WHAT TO DO>
Answer these questions from the text on Leetcode 261, Graph Valid Tree.
1. How are the n nodes labeled?
2. Which output is given for n = 5 and edges = [[0,1], [0,2], [0,3], [1,4]]?
3. According to the comment beside its declaration, what will the stack be used for?
***** EXTRACT *****
Leetcode 261 Graph Valid Tree

Given n nodes labeled from 0 to n-1 and a list of undirected edges (each edge is a pair of nodes), write a function to check whether these edges make up a valid tree.

Input: n = 5, and edges = [[0,1], [0,2], [0,3], [1,4]]
Output: true

first, let’s ask ourselves, what make a gralh also a tree? the answer is an acyclic graph is a valid tree.
so we need to detect if current contains cycle.
and also, in this case, we need to check every node is connected.

due to this problem is undirected, so we convert the input as adjacent matrix to represent the graph. and we use hashmap to store node-node pair, so this hashmap used for check if we already visited this edge or not.

so the code can be divide into following parts:

//map construct using adjancent list

        List<List<Integer>> adjacencyList = new ArrayList<>();
        
        for (int i = 0; i < n; i++) {
            adjacencyList.add(new ArrayList<>());
        }
        for (int[] edge: edges) {
            adjacencyList.get(edge[0]).add(edge[1]);
            adjacencyList.get(edge[1]).add(edge[0]); //because it is undirected graph
        }

//checking part., use hashmap for checking and stack for dfs. if we meet the edge we used to travel before, then it is a circle. and besides, it is importasnt to check if the size of hashmap is n or not because it is required that we have to contained every node in a graph, otherwise, the whole nodes maybe more than 1 graph.
 Map<Integer, Integer> parent = new HashMap<>();
        parent.put(0, -1);
        Stack<Integer> stack = new Stack<>(); //stack will uses for dfs
        stack.push(0);
        //we do dfs while at the same time, we constrcut the parent hashmap
        while (!stack.isEmpty()) {
            int node = stack.pop();
            for (int neighbor: adjacencyList.get(node)) { //for evert node that connext to current node
                if (parent.get(node) == neighbor) { //this means we used to go from neighbor to node before
                    continue; //we continue? because we can find another way(which means change to another neighbor)
***** RECORDS PROVIDED *****
Calculated properties

Bi$_{3}$SbSeTe$_{5}$ (Cm) by r²SCAN+D3(BJ) -> heat of formation -0.26 eV/atom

- Co3Ag2Cu (space group P3m1), -0.8% biaxial strain in the (0001) plane: EAM (force field) V/N 13.4 Å3/atom
- Pt2Ni2SiGe3 (space group Pm): PET-OMat-S (machine-learned potential) V/N 14.8 Å3/atom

DFT results

Compound & Symmetry & System & experiment & Theory & V/N [A^3/atom] \\
\hline
tetragonal ordered AgIn$_{0.5}$Ga$_{0.5}$ & P4/mmm & - & - & DFT (LDA) & 17.6 \\
cubic cadmium(II) telluride & - & -3% uniaxial deformation along [001] & unstrained CdTe (F-43m): volume = 34.01 Å³/atom (diffraction) & DFT-PBE & 36.1 \\
rhombohedral AlAsBN & R3m & -1% uniaxial deformation along [0001] & - & SCAN & 12.2 \\
cubic BaK$_3$ & Fm-3m & - & - & PET-OMAD-S (machine-learned potential) & 70.0 \\
GaIn2P3 & P3m1 & - & - & DFT-PBEsol & 23.6 \\
B2 RuTi & - & -0.5% isotropic strain within the (001) plane & unstrained RuTi (Pm-3m): volume = 14.47 Å³/atom (diffraction) & DFT-PBEsol & 14.0 \\
sinoite (disilicon dinitride oxide) & - & at 12 GPa & Si2N2O (Cmc21) at ambient pressure: volume = 11.76 Å³/atom (diffraction) & DFT (LDA) & 10.4 \\
FeB-type titanium monoboride & - & - & volume = 10.67 Å³/atom (diffraction) & DFT (r2SCAN) & 10.6 \\
W3Re2 & R-3m & - & - & DFT (r2SCAN) & 15.5 \\
zinc-blende BP & F-43m & - & volume = 11.68 Å³/atom (diffraction) & TPSS & 11.7 \\
NiAs-type SnCu & P63/mmc & +1.2% biaxial strain in the (0001) plane & unstrained SnCu (P63/mmc): volume = 19.33 Å³/atom (diffraction) & DFT (r2SCAN) & 18.9 \\
Si2GeSn & P-4m2 & -1% biaxial strain in the (001) plane & - & DFT (r2SCAN) & 23.9 \\
hexagonal GaTi$_2$ & P6$_3$/mmc & -4.5% isotropic strain within the (0001) plane & unstrained GaTi2 (P63/mmc): volume = 16.15 Å³/atom (diffraction) & DFT (LDA) & 14.1 \\
α-quartz SiO2 & P3221 & - & volume = 12.57 Å³/atom (diffraction) & SCAN & 12.6 \\
cubic ordered Nb$_{0.5}$Ta$_{0.5}$Mo & Fm-3m & - & - & DFT (LDA) & 16.0 \\
trigonal ordered Mg$_{0.5}$Zn$_{0.5}$S$_{0.5}$Se$_{0.5}$ & P3m1 & - & - & WC & 23.1 \\
Ga2AlP2Sb & P3m1 & - & - & PET-OMAD-S (machine-learned potential) & 22.8 \\
body-centered cubic elemental tin & - & - & Sn (I41/amd): volume = 27.06 Å³/atom (298 K, diffraction) & GFN1-xTB (tight binding) & 19.7 \\
MgZnSe2 & R-3m & -2.4% uniaxial strain along [0001] & - & MACE-MPA-0 (machine-learned potential) & 19.8 \\
Ru2GeHf & P4/mmm & - & - & DFT-PBEsol & 15.0 \\
ilmenite-type magnesium metagermanate & - & - & volume = 9.67 Å³/atom (diffraction) & DFT (LDA) & 9.5 \\
GeSSe & P3m1 & -1.5% uniaxial strain along [0001] & - & r²SCAN+D3(BJ) & 20.9 \\
cubic strontium difluoride & - & at 3 GPa & SrF2 (Fm-3m) at ambient pressure: volume = 16.26 Å³/atom (diffraction) & PET-OMAD-S (machine-learned potential) & 15.3 \\
tetragonal CaNi$_2$Si$_2$ & I4/mmm & - & - & MACE-MPA-0 (machine-learned potential) & 15.5 \\
gallium(III) antimonide-I & - & - & - & PW91 & 29.8 \\
trigonal BGaNP & P3m1 & +3.6% isotropic strain within the (0001) plane & - & DFT-PBE & 12.9 \\
cubic HfPtSi & F-43m & - & HfPtSi (Pnma): volume = 15.91 Å³/atom (diffraction) & DFT-PBEsol & 18.4 \\
Li & Fm-3m & - & volume = 21.35 Å³/atom (diffraction) & DFT-PBEsol & 20.2 \\
rock-salt PbSe & Fm-3m & - & volume = 28.45 Å³/atom (120 K, diffraction) & WC & 28.9 \\
rock-salt strontium sulphide & - & -0.75% isotropic strain within the (001) plane & unstrained SrS (Fm-3m): volume = 27.26 Å³/atom (diffraction) & DFT-PBEsol & 26.2 \\
hcp ruthenium metal & - & at 3 GPa & Ru (P63/mmc) at ambient pressure: volume = 13.57 Å³/atom (diffraction) & DFT-PBEsol & 13.2 \\
rock-salt HfN & Fm-3m & at 3 GPa & HfN (Fm-3m) at ambient pressure: volume = 11.53 Å³/atom (diffraction) & DFT-PBE & 11.7 \\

Computed values

formula	symmetry	system	theory	remark	substitution energy [eV]
lithium oxide	P4$_{2}$/mnm	N incorporated on the O sublattice (NO), 1 in 8	MACE-MPA-0 (machine-learned potential)	-	5.37
CGaTa$_{2}$ MAX phase	P6$_{3}$/mmc	Ni incorporated on the Ga sublattice (NiGa), 1 in 8	SOGGA11	doubtful: it includes the strain energy of another functional's geometry	0.53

Simulation summary

1. Ir2TiGa (Fm-3m), on the lattice of Ir2ZnGa: hybrid DFT (HSE06) computed E_gap 0.0 eV
2. disilver trioxide (Ag2O3) (No. 43), +3.38% [010]/[001] shear strain: hybrid DFT (HSE06) computed E_gap 1.9 eV
3. Ni1 Te1 Tl1 (No. 12), using the NiTlSe cell parameters: PBEsol+DMFT computed E_gap 0.0 eV
4. As2 Cs1 Mg4 Sb1 (No. 123), -1% (100) biaxial strain: DFT (PBEsol) computed E_gap 0.8 eV
5. CdHgGe2P3As (P1): DFT (PBEsol) computed E_gap 0.1 eV
6. F6 In2 Mo1 Na1 (No. 139): TPSSh computed E_gap 2.0 eV
7. C7 Si1 Sn2 (No. 8): DFT (PBEsol) computed E_gap 0.0 eV
8. Cd2 Pb2 Se5 Sn1 (No. 160), R3m ordering, 25% unlike pairs: DFT (PBEsol) computed E_gap 0.3 eV
9. Rb3TeO3F3 (R3): hybrid DFT (HSE06) computed E_gap 4.6 eV
10. Mo2SSe2Te (P3m1): evGW@r2SCAN computed E_gap 1.1 eV
11. Zn2Si2PSb2As (C2), +4.5% biaxial strain in the (001) plane: hybrid DFT (HSE06) computed E_gap 0.7 eV
12. PbTl2Se2O8 (R-3m): hybrid DFT (HSE06) computed E_gap 5.1 eV
13. At2 Cl2 Cs2 Ge1 (No. 139): hybrid DFT (HSE06) computed E_gap 2.3 eV
14. Sc2Al3BN6 (R3), on the lattice of Ga2Al3BN6: hybrid DFT (HSE06) computed E_gap 4.7 eV
15. CrSi2 (P4/mmm): DFT (LDA) (remark: not the ground state) computed E_gap 0.0 eV [measured: CrSi2 (phase not stated): band gap 0.3 eV (single crystal, thermal gap from resistivity slope, high-temperature resistivity)]
16. Co2InAg3Ru4 (Amm2): DFT (r2SCAN) computed E_gap 0.0 eV
17. Ba2MgMnO6 (Fm-3m): DFT (PBEsol) computed E_gap 0.0 eV
18. Al7 In1 N8 (No. 164): DFT (r2SCAN) computed E_gap 4.4 eV
19. NaBe2Zn2P3 (R3m), R3m order with 50% unlike pairs: PBE0-1/3 computed E_gap 2.1 eV
20. Ag1 Au4 Cd2 In6 Y4 Zn1 (No. 44): DFT (r2SCAN) computed E_gap 0.0 eV
21. Bi1 N6 Nb2 (No. 12): hybrid DFT (HSE06) computed E_gap 0.0 eV
22. Br1 Cd1 Cl1 F1 K1 (No. 6), Pm ordering, 57% unlike pairs: hybrid DFT (HSE06) computed E_gap 4.6 eV
23. I2 K1 Tl1 (No. 166), pressurized to 4 GPa: WC computed E_gap 2.7 eV
24. Cu2ZnSiSSe3 (Cm), Cm order with 50% unlike pairs: evGW0@r2SCAN computed E_gap 1.6 eV
25. Al5As4Sb (I-4), +1.5% uniaxial strain along [001]: hybrid DFT (HSE06) computed E_gap 1.9 eV
26. C1 V2 W1 (No. 63): WC computed E_gap 0.0 eV
27. Hg1 Zn5 (No. 189): MS1 computed E_gap 0.0 eV
28. Ag2 Ba1 Cu2 Eu1 Ge4 (No. 21), +2% uniaxial strain parallel to [001]: HISS computed E_gap 0.0 eV
29. Cs2Li2HfS4 (C222): hybrid DFT (HSE06) computed E_gap 4.1 eV
30. Cs3 F6 Lu1 (No. 225): MS2 computed E_gap 5.4 eV
31. NbNiSi3 (Cmmm), +0.8% uniaxial strain along [001]: HISS computed E_gap 0.0 eV
32. C6H12S2 (No. 2), pressurized to 1.5 GPa: GLLB-SC computed E_gap 3.8 eV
*****
ANSWER BELOW>
1. From 0 to n-1
2. true
3. dfs